Up until last night I would have said that The Sixth Sense was a fantastic movie. Great concept, good actors (yes, I know Bruce Willis was in it), so on and so forth. Tangentially, I would have argued that sleeping in an old farm house in the country, listening to nothing but the bed bugs singing, not a porch light in sight, was wondrous too. Then I went to bed.
Skip ahead about four hours. I’m curled up in my Superman onezy, sucking my thumb in the manliest way possible when all of a sudden I bolt upright frozen in fear. Burned into my retinas was a woman. No, she wasn’t wearing lingerie or in/around a pillow fight. She was more of the dead variety. Perhaps once she had participated in frisky fights involving pillows, but not recently in my opinion. Her piercing eyes froze my shaking frame in place. Although not present when I awoke, I knew, like a cold sore, she was laying in wait for an inopportune moment to spring forth.
Unfortunately for me I was faced with a conundrum: I really needed to relieve myself, but the toilet was foolishly installed in the adjacent room and not, more conveniently, next to my bed. I concluded I had two options. I could wake up my roommate, who after she stopped laughing would probably escort me to the bathroom, or I could muster up my nerves and go alone. I think I had been lying in bed a good 5 minutes before I decided for the latter. Still no thought could cross my mind while the image of this hunched over, white-haired ghost inhabited my very soul.

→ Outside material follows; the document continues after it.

relaxation time (remark: the same calculation in r2SCAN missed its lab check on Hall coefficients for a constant mean free path; so anisotropic that a polycrystal's value can lie far from the mean), where its ordinary RH at 295 K (H ∥ a, low-field limit, negative if electron-like) equals 6.09 ×10⁻¹⁰ m³/C, its initial slope dρ_H/dB of the ordinary Hall resistivity for B ∥ b at 295 K (negative if electron-like) equals 1.48 ×10⁻¹⁰ m³/C, its ordinary weak-field Hall coefficient at 295 K with the field along the c axis (negative for electron-like carriers) equals 2.04 ×10⁻¹⁰ m³/C and its directional mean of the ordinary Hall coefficient for ωcτ ≪ 1 at 295 K (RH < 0 for electrons) equals 3.20 ×10⁻¹⁰ m³/C. Ti3O in P312 (r2SCAN structure) was studied in r2SCAN + Boltzmann transport with a constant mean free path (remark: this method missed its lab check; a component's sign depends on the scattering that is assumed; the bands' parts of the mean Hall coefficient nearly cancel, so unequal scattering could change even its sign), where its ordinary RH at 295 K (H ∥ a, low-field limit, negative if electron-like) equals -4.34 ×10⁻¹⁰ m³/C, its ordinary weak-field Hall coefficient at 295 K with the field along the c axis (negative for electron-like carriers) equals -0.911 ×10⁻¹⁰ m³/C and its directional mean of the ordinary Hall coefficient for ωcτ ≪ 1 at 295 K (RH < 0 for electrons) equals -3.20 ×10⁻¹⁰ m³/C. NiBe in Pm-3m (r2SCAN structure) was studied in HSE06 + Boltzmann transport with a constant relaxation time (remark: the same calculation in r2SCAN missed its lab check on Hall coefficients for a constant mean free path; the lattice has imaginary phonons at 295 K in one or more functionals; the mean Hall coefficient's sign depends on the scattering that is assumed), where its ordinary RH at 295 K (low-field limit, negative if electron-like) equals 0.688 ×10⁻¹⁰ m³/C. Al9Co2Sr in P6/mmm, #191 (r2SCAN structure) was studied in r2SCAN + SOC + Boltzmann transport with a constant relaxation time (remark: the same calculation in r2SCAN missed its lab check on Hall coefficients for a constant mean free path), 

1. La6GePb2 (Amm2): PBEsol average volume per atom 31.1 Å³ per atom
2. Pt7Ni (Fm-3m): HSEsol (remark: doubtful: the run may have ended in a false, metastable or unconverged electronic or spin state) average volume per atom 14.4 Å³ per atom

Next problem, my imagination. There is a mirror in the bathroom- damn. Now if I have learned anything from horror movies it’s that the person who looks at themselves in the mirror always gets axed. Needless to say I didn’t wash my hands that night (smart like a fox, I know). Then I realized my final dilemma, I was going to have to turn off the bathroom light leaving me utterly defenseless for a few seconds while I scurried back under my Minnie Mouse sheets. I’m the first to admit that my masculinity could have arguably been questioned on several occasions in my past; however, the speed at which I dashed from the bathroom to my own truly left no questions about what microscopic masculinity I have left.
So that’s it I guess. Country bakeries, star-filled nights, courteous drivers and sphincter-clenching ghosts. All for the sake of retail.